Give again the lines of the data from its first line through the line with "without phonons or". Change nothing.

(Saved data entries)
▽
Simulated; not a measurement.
{"formula": "CuMg2GaS4", "space_group": "I-42m", "property": "band gap", "method": {"name": "HSE06, without phonons or spin–orbit coupling, but for the values that name the coupling", "program": "dft", "known_error": "In our tests on 80 compounds of Cu or Ag, HSE06 missed the measured gap by 0.35 eV on average, and was usually too narrow."}, "values": {"band_gap_eV": 2.96, "gap_type": "direct", "valence_top_at": "Γ", "conduction_bottom_at": "Γ", "least_direct_gap_eV": 2.96, "band_gap_with_spin_orbit_eV": 2.94}, "structure": {"cell": {"a": 5.492, "c": 10.922}, "sites": [["Cu", "2a", 0, 0, 0], ["Mg", "4d", 0, 0.5, 0.25], ["Ga", "2b", 0, 0, 0.5], ["S", "8i", 0.2464, 0.2464, 0.384]], "relaxed_in": "r²SCAN", "starting_structure": "a calculated one, made by putting other elements into a structure from the Materials Project or the Crystallography Open Database and relaxing it with the learned potential PET-OMat"}, "ground_state": {"method": "r²SCAN", "program": "dft", "energy_above_hull_meV_per_atom": 38, "band_gap_eV": 2.06, "magnetic_order": "none"}, "notes_on_the_results": {"notes": ["The gap with spin–orbit coupling is HSE06's, less the 0.02 eV that the coupling takes from the gap in r²SCAN on this structure."]}, "run_times": {"this_property": ["HSE06 single point with band energies (8 atoms, 75 k-points, bands at 2 k-points): 25 s on 16 vCPUs (AMD EPYC).", "r²SCAN+SOC single point with band energies (8 atoms, 75 k-points, with a search for the band edges): 26 s on 16 vCPUs (AMD EPYC).", "Together these used 14 vCPU-minutes.", "Of these, the runs added for a study of the band edges with spin–orbit coupling used 6.9 vCPU-minutes."]}}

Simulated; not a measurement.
{"formula": "Sr2CaPt7B2", "space_group": "R-3m", "property": "orbital make-up of the electronic states", "method": {"name": "r²SCAN, with Löwdin's projections of the states", "program": "our DFT code", "known_error": "In our tests on 61 crystals, our DFT code and VASP agreed within 0.05 eV on a centre and 1 point on a share nine times in ten, but another choice of orbitals often changes a share by 10 to 60% of itself, and typically moves a centre by 0.1 eV, or by 0.3 for an early metal's d and 0.7 for a metal's p."}, "notes": ["Our DFT code projects the states on free atoms' orbitals, made orthogonal by Löwdin's method, and our own script averages over energy, so counts and shares are approximate.", "A shell's centre is the mean energy of the middle 80% of its filled states, over all its element's atoms, and its marks are the means around their 10% and 90% points. Its count includes its share of the bonds, so a formally empty shell has one too.", "Energies are from the Fermi level, and states are counted down to −12 eV, or −17 for B 2p. A shell may have gaps between its marks, so its centre is a mean and needn't be a level. Weight in a distant band can pull a mark far out, and the centre too.", "Densities of states are of both spins, and are converged to about 5%, except beside narrow peaks and in dips. Those at the Fermi level are averaged over about 0.1 eV, so beside a steep edge they take in its tail.", "The rest of the states lies in shells that aren't named, such as most elements' outer s, or in no orbital, as between the atoms. Most metals' empty p shells aren't projected on, so their neighbours' counts and shares take in part of that weight.", "The empty d shells of Sr and Ca are projected on for the shares, and not for the counts.", "The d shells of Sr and Ca are wide enough to take in part of the neighbours' states, so their weight at the Fermi level can be too high.", "These states are calculated without spin–orbit coupling, which would split Pt 5d."], "structure": {"cell": {"a": 5.548, "c": 23.117}, "sites": [["Sr", "6c", 0, 0, 0.143], ["Ca", "3a", 0, 0, 0], ["Pt", "3b", 0, 0, 0.5], ["Pt", "18h", 0.1649, 0.8351, 0.3974], ["B", "6c", 0, 0, 0.3309]], "relaxed_in": "r²SCAN", "starting_structure": "a calculated one from the Open Quantum Materials Database"}, "values": {"filled_shells": {"Pt 5d": {"electrons_per_atom": 9.1, "centre_eV": -3.59, "lower_mark_eV": -6.1, "upper_mark_eV": -1.6}, "B 2p": {"electrons_per_atom": 2.6, "centre_eV": -5.37, "lower_mark_eV": -7.6, "upper_mark_eV": -1.1}}, "states_at_the_fermi_level_per_eV_per_atom": 0.17, "mean_states_per_eV_per_atom_in_ranges_from_the_fermi_level": {"−1.5 to 0 eV": 0.44, "−0.3 to 0 eV": 0.18, "0 to 0.3 eV": 0.18, "0 to 1.5 eV": 0.32}, "shares_at_the_fermi_level_percent": {"Pt 5d": 39, "Sr 4d": 16, "B 2p": 15, "Ca 3d": 4, "the rest": 26}, "states_at_the_fermi_level_per_eV_per_atom_of_its_element": {"Sr 4d": 0.16, "Ca 3d": 0.071, "Pt 5d": 0.11, "B 2p": 0.15}}, "ground_state": {"method": "r²SCAN", "program": "our DFT code", "energy_above_hull_meV_per_atom": 0, "magnetic_order": "none"}, "notes_on_the_results": {"notes": ["Within 1.5 eV of the Fermi level the density of states, per eV and atom and averaged over about 0.1 eV, is highest (0.64) at −1.45 eV. Within 1.5 eV of the Fermi level it is lowest (0.15) at −0.05 eV."]}, "run_times": {"this_property": ["Our DFT code, r²SCAN single point with density of states, 2 runs (12 atoms, 8×8×8 k-mesh, 14×14×14 k-mesh for the density of states): 31 to 35 s each on 16 vCPUs (AMD EPYC).", "Of these, the runs added for the analysis of the shells (methods run: r²SCAN) used 9.3 vCPU-minutes.", "Of these, the runs added for the analysis of the Fermi level (methods run: r²SCAN) used 8.3 vCPU-minutes.", "A calculation may also rest on runs that weren't added for it."]}}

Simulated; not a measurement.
{"formula": "Y5PTe5", "space_group": "C2/m", "property": "surface energy and work function", "of": {"face": "(2 0 -1)", "terminations": ["Y3PTe2, with Y at 2.82 Å beneath it as cut", "Y, with 3 Te at 0.20 Å beneath it as cut"]}, "method": {"name": "r²SCAN+rVV10 on a slab", "program": "dft", "known_error": "In our r²SCAN tests, work functions were 0.2 eV too low on average and up to 0.7 (37 faces of 16 crystals), and five elements' mean surface energies within 21% of measurement; compounds' are untested."}, "notes": ["The surface stress is rough: in our test on one face of a metal, it went from 0.8 to 1.9 N/m with the mesh and the thickness.", "The cut breaks 7.3 Y–Te (2.99 to 3.19 Å) and 1.8 Y–P (2.82 Å) bonds per nm², for the two new faces together.", "The slab's two sides differ, so its energy and stress are their means, and any pair of numbers is in the order of the terminations.", "The slab is bare and stoichiometric. A learned potential (PET-OMat) chose its cut and starting positions, from which r²SCAN+rVV10 relaxed it, with its middle held. A reconstruction may have been missed, and no other thickness was tried.", "The values leave out spin–orbit coupling."], "structure": {"cell": {"a": 13.502, "b": 6.052, "c": 8.5, "beta": 108.79}, "sites": [["Y", "2a", 0, 0, 0], ["Y", "4i", 0.3449, 0, 0.1562], ["Y", "4i", 0.3465, 0, 0.6872], ["P", "2b", 0, 0.5, 0], ["Te", "2d", 0, 0.5, 0.5], ["Te", "4i", 0.1627, 0, 0.8221], ["Te", "4i", 0.1714, 0, 0.3367]], "relaxed_in": "r²SCAN+rVV10", "starting_structure": "a calculated one from the Alexandria database", "slab": {"atoms": 22, "thickness_A": 12.1, "surface_cell": {"a": 6.05, "b": 9.49, "gamma": 71.4}}}, "values": {"mean_surface_energy_J_per_m2": 0.65, "work_function_eV": [3.14, 3.69], "mean_tensile_surface_stress_averaged_over_directions_N_per_m": 1.0, "outer_atoms_move_out_from_slab_middle_A": [{"Te": {"least": 0.24, "greatest": 0.56}, "Y": -0.1, "P": -0.02}, {"Y": -0.25}]}, "ground_state": {"method": "r²SCAN+rVV10", "program": "dft", "energy_above_hull_meV_per_atom": 30, "magnetic_order": "none"}, "run_times": {"this_property": ["The learned potential PET-OMat, first guess at the structure, which DFT may not use (11 atoms): 7 s on 4 vCPUs (Intel Xeon).", "The learned potential PET-OMat, screening and relaxations of candidate slabs, 3 runs (at most 112 atoms): from 36 s (1 face) to 3.8 min (15 faces) on 16 vCPUs (AMD EPYC), summing to 5.3 min.", "r²SCAN+rVV10 relaxation in a fixed cell, 4 runs (cell with vacuum): from 67 s (44 atoms, 15 k-points, 4 steps) to 2.1 min (44 atoms, 20 k-points, 5 steps) on 16 vCPUs (Intel Xeon), summing to 6.0 min.", "r²SCAN+rVV10 single point, 8 runs: from 64 s (22 atoms, 81 k-points, cell with vacuum) to 3.0 min (44 atoms, 40 k-points, cell with vacuum) on 16 vCPUs (Intel Xeon), summing to 13 min.", "Together these used 6.6 vCPU-hours.", "These runs were for 4 cuts of its faces together."]}}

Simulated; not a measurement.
{"formula": "MnCo2", "space_group": "I4/mmm", "property": "plasma frequency and Fermi velocity", "method": {"name": "r²SCAN", "program": "The DFT code and BoltzTraP2 26.3.1", "known_error": "In our tests on 28 metals, its plasma frequencies missed the measured ones by 13% in the median and were mostly too high, most of all in the magnets Fe and FeSn, at 1.7 and 2.6 times the measured."}, "notes": ["BoltzTraP2 interpolated the bands from 525 irreducible k-points. The sums over the Fermi surface are at 300 K, without spin–orbit coupling. The plasma frequency is Drude's, unscreened. All electrons are taken to have one mean free path λ, which isn't calculated. Correlations that make electrons heavier are left out.", "These are the figures of the magnetic order that is given, and can change much with that order.", "The remaining notes are on the crystal's structure and ground state.", "r²SCAN puts the magnetic metals Cr, Fe and Co too low in energy beside many of their compounds, so one that has been made can seem unstable, most of all where that element is among its competing phases.", "r²SCAN can give a metal moments that are too large, or that the real one lacks, and can choose the wrong order.", "r²SCAN's large moments on Mn made several metals' volumes over 5% too large in our tests."], "caution": "The crystal's structure or ground state is in some doubt; see the notes after the results.", "values": {"plasma_frequency_eV": 5.35, "rms_fermi_velocity_1e5_m_per_s": 6.2, "resistivity_times_mean_free_path_1e-16_ohm_m2": 12.9, "lowest_plasma_frequency_eV": 5.16, "highest_plasma_frequency_eV": 5.72, "resistivity_times_mean_free_path_along_best_axis_1e-16_ohm_m2": 12.4, "resistivity_times_mean_free_path_along_worst_axis_1e-16_ohm_m2": 13.1, "spin_polarisation_of_current_percent": 77}, "structure": {"cell": {"a": 2.853, "c": 8.674}, "sites": [["Mn", "2a", 0, 0, 0], ["Co", "4e", 0, 0, 0.3243]], "relaxed_in": "r²SCAN", "starting_structure": "a calculated one from the Alexandria database"}, "ground_state": {"method": "r²SCAN", "program": "dft", "energy_above_hull_meV_per_atom": 13, "magnetic_order": "ferromagnetic"}, "notes_on_the_results": {"notes": ["The plasma frequency is 5.16 eV in the ab plane and 5.72 along c, with a root mean square of 5.35.", "The resistivity times λ is 13.1 × 10⁻¹⁶ Ω m² in the ab plane and 12.4 along c, with a harmonic mean of 12.9.", "The mean plasma frequency is 5.03 eV for the majority spin and 1.82 eV for the minority spin, which add in squares. In these sums the two spins have 0.13 and 0.21 states per eV and atom, with root-mean-square velocities of 9.43 and 2.68 × 10⁵ m/s. With one relaxation time, the current's spin polarisation is 77%, in favour of the majority spin.", "The remaining notes are on the crystal's structure and ground state.", "The crystal's relaxation moved far from the starting structure.", "The crystal's relaxation began in space group Immm with 3 atoms in the primitive cell, and ended within 0.03 Å of the higher symmetry of space group I4/mmm.", "The crystal lies 13 meV per atom above another structure of this formula, one from our own calculations in space group Cmmm."]}, "run_times": {"this_property": ["r²SCAN single point with band energies, 2 runs (3 atoms, 6,561 k-points, spin-polarised): 23 s (bands at 187 k-points) and 25 s (bands at 320 k-points) on 4 vCPUs (AMD EPYC).", "r²SCAN single point with band energies (3 atoms, 6,561 k-points, bands at 525 k-points, spin-polarised): 15 s on 16 vCPUs (AMD EPYC).", "BoltzTraP2, band interpolation and Boltzmann transport, 2 runs (3 atoms): 17 s (8 bands, 187 irreducible k-points) and 17 s (7 bands, 525 irreducible k-points) on 4 vCPUs (AMD EPYC).", "Together these used 9.5 vCPU-minutes."]}}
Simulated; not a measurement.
{"formula": "Rh2AuGe4", "space_group": "R-3m", "property": "Bader charges", "method": {"name": "r²SCAN, with Bader's analysis of the density", "program": "our DFT code", "known_error": "In our tests on over 100 crystals, our DFT code's and VASP's mean charges of an element differed by 0.01 e in the median, and by about 0.3 e at most, in perchlorates, where our DFT code's match a calculation with all the electrons."}, "notes": ["Sites are numbered by element in the order of the structure's list, and are given only where an element's atoms differ by 0.05 e or more.", "A Bader charge is not an oxidation state: in a salt it's usually smaller, and in an alloy it also counts how the atoms share the space.", "Our own script averages the atoms' charges, and gives any maximum of the density on a bond between two like atoms of a non-metal or metalloid to those atoms.", "Electrons between the atoms, as in an electride, count as an atom's unless the density has a maximum there.", "The values leave out spin–orbit coupling."], "values": {"mean_charges_e": {"Rh": -0.58, "Au": -0.48, "Ge": 0.41}, "charges_of_unlike_sites_e": {"Ge1": 0.39, "Ge2": 0.44}, "mean_basin_volumes_Å3": {"Rh": 17.6, "Au": 21.9, "Ge": 15.9}}, "structure": {"cell": {"a": 3.927, "c": 27.149}, "sites": [["Rh", "6c", 0, 0, 0.1003], ["Au", "3a", 0, 0, 0], ["Ge", "6c", 0, 0, 0.195], ["Ge", "6c", 0, 0, 0.3893]], "relaxed_in": "r²SCAN", "starting_structure": "a calculated one from the Open Quantum Materials Database"}, "ground_state": {"method": "r²SCAN", "program": "our DFT code", "energy_above_hull_meV_per_atom": 93, "magnetic_order": "none"}, "run_times": {"this_property": ["Our DFT code, r²SCAN single point with Bader charges (7 atoms, 784 k-points): 22 s on 4 vCPUs (AMD EPYC)."]}}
△
- Output for this task
Simulated; not a measurement.
{"formula": "CuMg2GaS4", "space_group": "I-42m", "property": "band gap", "method": {"name": "HSE06, without phonons or spin–orbit coupling, but for the values that name the coupling", "program": "dft", "known_error": "In our tests on 80 compounds of Cu or Ag, HSE06 missed the measured gap by 0.35 eV on average, and was usually too narrow."}, "values": {"band_gap_eV": 2.96, "gap_type": "direct", "valence_top_at": "Γ", "conduction_bottom_at": "Γ", "least_direct_gap_eV": 2.96, "band_gap_with_spin_orbit_eV": 2.94}, "structure": {"cell": {"a": 5.492, "c": 10.922}, "sites": [["Cu", "2a", 0, 0, 0], ["Mg", "4d", 0, 0.5, 0.25], ["Ga", "2b", 0, 0, 0.5], ["S", "8i", 0.2464, 0.2464, 0.384]], "relaxed_in": "r²SCAN", "starting_structure": "a calculated one, made by putting other elements into a structure from the Materials Project or the Crystallography Open Database and relaxing it with the learned potential PET-OMat"}, "ground_state": {"method": "r²SCAN", "program": "dft", "energy_above_hull_meV_per_atom": 38, "band_gap_eV": 2.06, "magnetic_order": "none"}, "notes_on_the_results": {"notes": ["The gap with spin–orbit coupling is HSE06's, less the 0.02 eV that the coupling takes from the gap in r²SCAN on this structure."]}, "run_times": {"this_property": ["HSE06 single point with band energies (8 atoms, 75 k-points, bands at 2 k-points): 25 s on 16 vCPUs (AMD EPYC).", "r²SCAN+SOC single point with band energies (8 atoms, 75 k-points, with a search for the band edges): 26 s on 16 vCPUs (AMD EPYC).", "Together these used 14 vCPU-minutes.", "Of these, the runs added for a study of the band edges with spin–orbit coupling used 6.9 vCPU-minutes."]}}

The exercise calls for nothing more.